We live ever at the whim of our muses and my schAUdenfreude1 demands this: the Sugar Bowl was the best game all year that I didn't get to see. Thank God it's on hulu. I may yet go view the game2... or I may not. My angry blood demands I revel in their losses, but it loses the forest for the trees - every yard forward a crime. Like a good horror movie, it's hard not to wince even when you know the good guys will make it out3, somehow.

And in a season of bizarrity and bafflement, it was damn near the perfect icing on the hat.

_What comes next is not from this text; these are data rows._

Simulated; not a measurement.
{"formula": "C13H16O3", "space_group": "P2_1", "property": "orbital make-up of the electronic states", "method": {"name": "r²SCAN+rVV10, with Löwdin's projections of the states", "program": "our DFT code", "known_error": "In our tests on 61 crystals, our DFT code and VASP agreed within 0.05 eV on a centre and 1 point on a share nine times in ten, but another choice of orbitals often changes a share by 10 to 60% of itself, and typically moves a centre by 0.1 eV, or by 0.3 for an early metal's d and 0.7 for a metal's p."}, "notes": ["Our DFT code projects the states on free atoms' orbitals, made orthogonal by Löwdin's method, and our own script averages over energy, so counts and shares are approximate.", "A shell's centre is the mean energy of the middle 80% of its filled states, over all its element's atoms, and its marks are the means around their 10% and 90% points. Its count includes its share of the bonds, so a formally empty shell has one too.", "Energies are from the valence-band top, and states are counted down to −12 eV. A shell may have gaps between its marks, so its centre is a mean and needn't be a level. Weight in a distant band can pull a mark far out, and the centre too.", "The shares of the highest filled and the lowest empty state are means over any states that are degenerate with them. Those within 0.3 eV can differ, since a flatter band nearby can outweigh that state.", "The rest of the states lies in shells that aren't named, such as most elements' outer s, or in no orbital, as between the atoms.", "The remaining notes are on the crystal's structure and ground state.", "In a crystal of molecules, the gap in r²SCAN+rVV10 was typically 35 to 45% narrower than by G₀W₀ in our tests."], "caution": "Some of these results are doubtful; see the notes after them.", "structure": {"cell": {"a": 7.06, "b": 8.324, "c": 9.124, "beta": 92.27}, "sites": [["C", "2a", 0.0142, 0, 0.163], ["C", "2a", 0.0231, 0.1339, 0.4117], ["C", "2a", 0.1025, 0.5684, 0.7154], ["C", "2a", 0.1111, 0.8598, 0.2385], ["C", "2a", 0.1703, 0.1221, 0.1194], ["C", "2a", 0.1826, 0.3404, 0.3063], ["C", "2a", 0.2242, 0.9417, 0.899], ["C", "2a", 0.2226, 0.9002, 0.3542], ["C", "2a", 0.228, 0.0747, 0.3946], ["C", "2a", 0.273, 0.1847, 0.262], ["C", "2a", 0.3149, 0.0507, 0.0156], ["C", "2a", 0.3553, 0.1118, 0.5283], ["C", "2a", 0.4221, 0.1863, 0.9434], ["H", "2a", 0.0362, 0.6115, 0.4818], ["H", "2a", 0.0787, 0.4672, 0.9304], ["H", "2a", 0.0911, 0.7373, 0.2009], ["H", "2a", 0.099, 0.2221, 0.0618], ["H", "2a", 0.1095, 0.0031, 0.8374], ["H", "2a", 0.1678, 0.8318, 0.9459], ["H", "2a", 0.3041, 0.8135, 0.4191], ["H", "2a", 0.329, 0.9052, 0.8207], ["H", "2a", 0.3118, 0.0414, 0.6219], ["H", "2a", 0.349, 0.2389, 0.5586], ["H", "2a", 0.3282, 0.2535, 0.867], ["H", "2a", 0.4162, 0.9805, 0.0832], ["H", "2a", 0.4243, 0.1993, 0.2481], ["H", "2a", 0.4795, 0.2709, 0.0246], ["H", "2a", 0.4605, 0.6395, 0.1184], ["H", "2a", 0.5021, 0.082, 0.5064], ["O", "2a", 0.0318, 0.3074, 0.3898], ["O", "2a", 0.223, 0.4766, 0.2759], ["O", "2a", 0.274, 0.5698, 0.7154]], "relaxed_in": "r²SCAN+rVV10", "starting_structure": "a measured one from the Crystallography Open Database"}, "values": {"filled_shells": {"C 2p": {"electrons_per_atom": 2.8, "centre_eV": -4.67, "lower_mark_eV": -8.9, "upper_mark_eV": -1.7}, "H 1s": {"electrons_per_atom": 0.7, "centre_eV": -4.98, "lower_mark_eV": -10.1, "upper_mark_eV": -2.3}, "O 2p": {"electrons_per_atom": 4.5, "centre_eV": -4.0, "lower_mark_eV": -7.8, "upper_mark_eV": -0.8}}, "shares_within_0.3_eV_of_the_valence_band_top_percent": {"C 2p": 50, "O 2p": 45, "H 1s": 2, "the rest": 3}, "shares_within_0.3_eV_of_the_conduction_band_bottom_percent": {"C 2p": 62, "O 2p": 30, "H 1s": 2, "the rest": 6}, "shares_of_the_highest_filled_state_percent": {"C 2p": 52, "O 2p": 43, "H 1s": 2, "the rest": 2}, "shares_of_the_lowest_empty_state_percent": {"C 2p": 61, "O 2p": 29, "H 1s": 2, "the rest": 7}}, "ground_state": {"method": "r²SCAN+rVV10", "program": "our DFT code", "energy_above_hull_meV_per_atom": 172, "magnetic_order": "none"}, "notes_on_the_results": {"notes": ["What a shell has below the lowest energy that is counted, as in the 2s bands of N, O and F, is left out, so its count can be short. That limit may run through a band here, so the marks and centres of H 1s may depend on it.", "The remaining notes are on the crystal's structure and ground state.", "Its volume ends 7% smaller than in the measured structure from which it began. The calculation leaves out thermal and zero-point expansion."]}, "run_times": {"this_property": ["Our DFT code, r²SCAN+rVV10 single point with density of states (64 atoms, 36 k-points, 336-point k-mesh for the density of states): 6.2 min on 16 vCPUs (Intel Xeon)."]}}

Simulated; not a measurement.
{"formula": "WC", "space_group": "P-6m2", "property": "relaxed structure and ground state", "method": {"name": "PBEsol", "program": "dft", "in_general": "The crystal is relaxed with density functional theory in a plane-wave PAW code, using PBEsol, a GGA functional, with spin. DFT starts from a learned potential's guess (PET-MAD or PET-OMat) where that lies near the starting structure, and from the starting structure too where the guess goes far. A few collinear magnetic orders are tried wherever a moment survives, and the relaxation keeps the starting symmetry unless such an order lowers it. All this is at 0 K, for perfectly ordered crystals, without zero-point energy, spin–orbit coupling, a Hubbard U or long-range dispersion forces."}, "values": {"volume_Å3_per_atom": 10.29, "density_g_per_cm3": 15.81, "formation_energy_eV_per_atom": -0.236, "band_gap_eV": 0.0, "magnetic_order": "none"}, "structure": {"cell": {"a": 2.899, "c": 2.827}, "sites": [["W", "1a", 0, 0, 0], ["C", "1d", "1/3", "2/3", 0.5]], "relaxed_in": "PBEsol", "starting_structure": "a measured one from the Crystallography Open Database", "before_relaxation": {"space_group": "P-6m2", "cell": {"a": 2.906, "c": 2.838}, "sites": [["W", "1a", 0, 0, 0], ["C", "1d", "1/3", "2/3", 0.5]]}}, "measured": ["Measured at 300 K: a = 2.906 Å and c = 2.838 Å (Litasov et al., Journal of Applied Physics, 2010; COD 1501516). The relaxed volume is 0.9% smaller."], "notes_on_the_results": {"notes": ["Relaxed WC: space group P-6m2, 2 atoms in the primitive cell, 10.29 Å³ per atom, 15.81 g/cm³", "Neighbours: W has 6 C at 2.19 Å and 8 W (2 at 2.83 and 6 at 2.90 Å) [WC₆ trigonal prism]. C has 6 W at 2.19 Å.", "Formation energy: −0.236 eV per atom, from bcc W (space group Im-3m) and graphite (space group P6_3/mmc).", "Magnetism: no moments. No lower state came from starting with parallel spins.", "Band gap (PBEsol): none, so it is a metal. Its electrons could fill whole bands, but these overlap the next by at least 1.29 eV. The density of states at the Fermi level, averaged over about 0.1 eV, is 0.15 per eV per atom."]}, "run_times": {"this_calculation": ["PBEsol single point, 4 runs (2 atoms): from 2 s (8×8×8 k-mesh, spin-polarised) to 15 s (15×15×15 k-mesh, spin-polarised, light settings) on 4 vCPUs (Intel Xeon), summing to 30 s.", "PBEsol relaxation, 2 runs (2 atoms): 21 s (23×23×23 k-mesh, 4 steps) and 36 s (5,202 k-points, 6 steps) on 4 vCPUs (Intel Xeon).", "PBEsol single point with band energies (2 atoms, 14×14×14 k-mesh, bands at 696 k-points): 5 s on 4 vCPUs (Intel Xeon).", "Together these used 6.1 vCPU-minutes."]}}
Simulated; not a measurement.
{"formula": "Pr3CCl5", "space_group": "C2/c", "property": "effective masses", "method": {"name": "r²SCAN+rVV10 without spin–orbit coupling or phonons, as the bare bands' conductivity masses, averaged over each edge's carriers at 300 K", "program": "Our DFT code and BoltzTraP2 26.3.1"}, "notes": ["A carrier's mass is the harmonic mean over directions.", "The distance to the next band is the least at one k-point, among the states within 0.1 eV of the edge.", "A density-of-states mass gives the effective density of states at 300 K, and can lie under the conductivity mass where a band isn't parabolic.", "Real 4f levels, which are left out, can lie within the gap, and then take the place of a band edge.", "Spin–orbit coupling splits a degenerate valence top, and can make the holes' density-of-states mass lighter.", "Coordinates of k are in the reciprocal axes of the conventional cell.", "The remaining notes are on the crystal's structure and ground state.", "Pr is calculated as trivalent, with its 4f electrons held in the core, so their moment and levels are left out. Its PAW file is pslibrary's, regenerated with an added f projector that was set by agreement with VASP.", "The gap in r²SCAN+rVV10 is usually too narrow, but the 4f levels that are left out, above all Pr's and Tb's, can really lie inside a wide gap, and make the real one narrower still."], "caution": "Some of these results are doubtful; see the notes after them.", "values": {"electron_mass_mₑ": 3.9, "electron_masses_by_direction_mₑ": {"along b": 2.1, "at 14° from the normal to the ab plane": 4.9, "at 14° from a": 10}, "electron_density_of_states_mass_mₑ": 5.6, "effective_density_of_conduction_states_at_300_K_per_cm3": 3.4e+20, "conduction_bottom_at": "near k = (0, 0.65, 0)", "distance_to_the_next_conduction_band_eV": 0.0, "hole_mass_mₑ": 10, "hole_masses_by_direction_mₑ": {"at 17° from the normal to the ab plane": 9.2, "at 17° from a": 11, "along b": 11}, "hole_density_of_states_mass_mₑ": 8.2, "effective_density_of_valence_states_at_300_K_per_cm3": 5.9e+20, "valence_top_at": "Γ", "distance_to_the_next_valence_band_eV": 0.0}, "structure": {"cell": {"a": 13.902, "b": 8.658, "c": 15.754, "beta": 97.13}, "sites": [["Pr", "8f", 0.1266, 0.0896, 0.4365], ["Pr", "8f", 0.1412, 0.3553, 0.9531], ["Pr", "8f", 0.2149, 0.3748, 0.2045], ["C", "8f", 0.2302, 0.1181, 0.9291], ["Cl", "8f", 0.0197, 0.1363, 0.5821], ["Cl", "8f", 0.0225, 0.3786, 0.0999], ["Cl", "8f", 0.1257, 0.0904, 0.2539], ["Cl", "8f", 0.1312, 0.3488, 0.7625], ["Cl", "8f", 0.2397, 0.3604, 0.4044]], "relaxed_in": "r²SCAN+rVV10", "starting_structure": "a calculated one from the Materials Project"}, "ground_state": {"method": "r²SCAN+rVV10", "program": "our DFT code", "energy_above_hull_meV_per_atom": 15, "magnetic_order_without_4f_moments": "none"}, "notes_on_the_results": {"notes": ["Two bands meet at the valence top, to within 5 meV.", "The remaining notes are on the crystal's structure and ground state.", "Learned potentials relaxed some other structures of this formula and put them higher, and DFT didn't calculate them, so one may still be lower."], "on_the_method": {"known_error": "We have no test on bands as narrow as its electrons' and holes', whose masses depend strongly on the functional, and whose real carriers often hop as small polarons."}}, "run_times": {"this_property": ["Our DFT code, r²SCAN+rVV10 single point with band energies, 6 runs (36 atoms, 15 k-points): from 11 s (bands at 1 k-point) to 2.1 min (bands at 320 k-points) on 16 vCPUs (AMD EPYC), summing to 7.1 min.", "BoltzTraP2, band interpolation and Boltzmann transport (36 atoms, 13 bands, 405 irreducible k-points): 7 s on 4 vCPUs (AMD EPYC).", "Together these used 1.9 vCPU-hours."]}}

Like Jerry, I don't buy the Andre-Smith-ruined-Bammar-durr argument. Andre Smith didn't play on defense. And while his absence was worth more than a few of those eight glorious sacks, and even given that there is undoubtedly bleedthrough from the offense's morale to the defense's, I don't buy the idea that a well-coached defense will implode when the offense struggles. Nick Saban's built a strong, well-coached defense. A strong, well-coached defense that got snockered by some angry Utes. Not only did they not show up, they never really made it into the stadium.

Did you see the Rose Bowl? Did you, like I, witness the irreverent stomping of Paterno's proud lions? The first half was pure misery, an embarrassment. Penn State's beleaguered cornerbacks were breaking their own ankles on the turf of Rose Bowl Stadium and Sanchez was hurling the ball all over them, hammering the seams in the cover 3 with impunity. But things changed. "Now is when USC always puts the hammer down," the bantermongers drooled. They mocked JoePa's simple halftime advice: go play Penn State football. This, we were told, was the sign of a doddering old fogey, a shell of a coach who tottered down from the press box to peddle his mealy-mouthed sentimentality. A man long past the proper arc. Once again, the bantermongers got it all wrong.

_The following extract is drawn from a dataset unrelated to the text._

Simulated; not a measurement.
{"formula": "Fe3Al2Si3O12", "space_group": "Ia-3d", "property": "the elastic constants, and the bulk, shear and Young's moduli", "method": {"name": "small strains, starting from the crystal as relaxed in PBE+D3", "program": "our DFT code", "run_in": "PBE+D3", "as_run": ["Our DFT code strained the relaxed crystal, in PBE+D3."], "in_general": "The cell is strained slightly along each independent direction, its atoms are relaxed, and the elastic constants are read from the stresses, in the ground state's own method and magnetic order. The moduli are Hill's means for a dense polycrystal at 0 K. They say how a perfect crystal gives at first, and nothing of when it yields or breaks. Our DFT code, VASP or ABINIT gives the forces and stresses, and our own scripts fit the constants to them. Outside our DFT code they also relax the atoms, and they correct VASP's stress for its cutoff."}, "notes": ["Our DFT code strained the relaxed crystal, in PBE+D3."], "caution": "Some of these results are doubtful; see the notes after them.", "structure": {"cell": {"a": 11.542}, "sites": [["Fe", "24c", 0.125, 0, 0.25], ["Al", "16a", 0, 0, 0], ["Si", "24d", 0.375, 0, 0.25], ["O", "96h", 0.0338, 0.05, 0.6526]], "relaxed_in": "PBE+D3", "starting_structure": "a measured one from the Crystallography Open Database"}, "values": {"bulk_modulus_in_GPa": null, "shear_modulus_in_GPa": null, "Young's_modulus_in_GPa": null}, "notes_on_the_results": {"notes": ["Stiffness: no reliable result. A strained cell lies 0.2 meV per atom lower than it would if its stress were linear in the strain, so the stresses give no reliable elastic constants. That can happen where a strain lets an open shell's orbitals or spins settle into another state, or where the crystal is near an instability.", "A linear fit to the stresses all the same gives, in GPa, C₁₁ = 282, C₁₂ = 108, C₄₄ = 79.1 (atoms relaxed under strains of about 1%, averaged over magnetic domains). Hill's mean of those gives a bulk modulus of 166 GPa and a shear modulus of 82.3 GPa. These numbers may be far off, and don't count as results."], "on_the_method": {"caveats": ["D3's coefficients change steeply with this crystal's size, which may have given it a false cell, energy, modulus or magnetic order.", "Its ground state is ferrimagnetic by opposed spins, unequal in size or number, on sites that are all alike in the starting structure."]}}, "run_times": {"this_calculation": ["Our DFT code, PBE+D3 relaxation in a fixed cell for the elastic constants, 7 runs (80 atoms, 5×5×5 k-mesh, spin-polarised): from 18 min (7 steps) to 2.5 h (9 steps) on 16 vCPUs (AMD EPYC), summing to 11 h.", "Our DFT code, PBE+D3 relaxation in a fixed cell for the elastic constants, with its SCF unconverged, 2 runs (80 atoms, 5×5×5 k-mesh, spin-polarised): 38 to 58 min each on 16 vCPUs (AMD EPYC).", "Our DFT code, PBE+D3 single point for the elastic constants (80 atoms, 5×5×5 k-mesh, spin-polarised): 9.9 min on 16 vCPUs (AMD EPYC).", "Together these used 196 vCPU-hours."]}}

Don't get me wrong - I don't mean to claim that significant adjustments were made by the coaching staff. They were. But Penn State started playing the game. And made the second half a real contest. So yeah, scoreboard and all that, but Penn State playing Penn State football was the clear victor of the second half. Had they played the entire game with that gusto, we'd have seen a different outcome in Pasadena.

Seems that Bama wasn't able to make the same sort of mental, emotional, and physical adjustments. Arenas being given credit for blowing the special teams wide open, the Crimson Tide couldn't even fight the Utes to less than a draw after a disastrous first quarter. By report, the Utes dominated their opponent in every phase of the game. So while Penn State got their fangs out and fought back hard against a more highly-regarded opponent simply by playing Penn State football, Bama couldn't dig out of their hole - hell, couldn't even dig.

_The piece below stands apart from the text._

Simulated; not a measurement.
{"formula": "AgSb", "space_group": "P-1", "property": "orbital make-up of the electronic states", "method": {"name": "r²SCAN, with Löwdin's projections of the states", "program": "our DFT code", "known_error": "In our tests on 61 crystals, our DFT code and VASP agreed within 0.05 eV on a centre and 1 point on a share nine times in ten, but another choice of orbitals often changes a share by 10 to 60% of itself, and typically moves a centre by 0.1 eV, or by 0.3 for an early metal's d and 0.7 for a metal's p."}, "notes": ["Our DFT code projects the states on free atoms' orbitals, made orthogonal by Löwdin's method, and our own script averages over energy, so counts and shares are approximate.", "A shell's centre is the mean energy of the middle 80% of its filled states, over all its element's atoms, and its marks are the means around their 10% and 90% points. Its count includes its share of the bonds, so a formally empty shell has one too.", "Energies are from the Fermi level, and states are counted down to −12 eV, or −17 for Sb 5s and Sb 5p. A shell may have gaps between its marks, so its centre is a mean and needn't be a level. Weight in a distant band can pull a mark far out, and the centre too.", "Densities of states are of both spins, and are converged to about 5%, except beside narrow peaks and in dips. Those at the Fermi level are averaged over about 0.1 eV, so beside a steep edge they take in its tail.", "The rest of the states lies in shells that aren't named, such as most elements' outer s, or in no orbital, as between the atoms. Most metals' empty p shells aren't projected on, so their neighbours' counts and shares take in part of that weight.", "These states are calculated without spin–orbit coupling, which would split Sb 5p."], "values": {"filled_shells": {"Ag 4d": {"electrons_per_atom": 9.8, "centre_eV": -4.95, "lower_mark_eV": -5.8, "upper_mark_eV": -3.9}, "Sb 5s": {"electrons_per_atom": 1.8, "centre_eV": -9.33, "lower_mark_eV": -11.3, "upper_mark_eV": -3.4}, "Sb 5p": {"electrons_per_atom": 3.5, "centre_eV": -3.13, "lower_mark_eV": -6.5, "upper_mark_eV": -0.8}}, "states_at_the_fermi_level_per_eV_per_atom": 0.33, "mean_states_per_eV_per_atom_in_ranges_from_the_fermi_level": {"−1.5 to 0 eV": 0.39, "−0.3 to 0 eV": 0.3, "0 to 0.3 eV": 0.36, "0 to 1.5 eV": 0.34}, "shares_at_the_fermi_level_percent": {"Sb 5p": 68, "Ag 4d": 9, "Sb 5s": 7, "the rest": 17}, "states_at_the_fermi_level_per_eV_per_atom_of_its_element": {"Ag 4d": 0.058, "Sb 5s": 0.043, "Sb 5p": 0.45}}, "structure": {"cell": {"a": 4.457, "b": 4.736, "c": 5.103, "alpha": 110.84, "beta": 94.36, "gamma": 103.71}, "sites": [["Ag", "2i", 0.1602, 0.0244, 0.2804], ["Sb", "2i", 0.3018, 0.5661, 0.8054]], "relaxed_in": "r²SCAN", "starting_structure": "a calculated one from the Alexandria database"}, "ground_state": {"method": "r²SCAN", "program": "our DFT code", "energy_above_hull_meV_per_atom": 121, "magnetic_order": "none"}, "notes_on_the_results": {"notes": ["Within 1.5 eV of the Fermi level the density of states, per eV and atom and averaged over about 0.1 eV, is highest (0.67) at the lower end of that range. Within 1.5 eV of the Fermi level it is lowest (0.29) at −0.35 eV."]}, "run_times": {"this_property": ["Our DFT code, r²SCAN single point with density of states (4 atoms, 576 k-points, 3,584-point k-mesh for the density of states): 20 s on 16 vCPUs (AMD EPYC)."]}}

Where was Bama football then?

Where was their vaunted tradition, the legacy, the swagger of the storied past? Perhaps, like their mammoth left tackle and Saban's pride in his lip-bustin' line of red elephants - like those less-than-worthy scholarship players in the year of their oversigning - like those 115 years of vicious, hatchet-exhuming, face-spiting hatred for our beloved tigers...

...perhaps it was merely relinquished. And the soul of the squad gone with it.




1 schAUdenfreude(n): glee taken by Auburn fans in the failures of Alabama in any and all realm of life, which to an outside observer may find unsettling. Frequently it commands me and I embarrass myself.

2 My darling fiancee has call later this week. Maybe then, if I can bear to see them make a first down.

3 Actually, the demons don't always get what's for. The 2008 Iron Bowl ended something like this.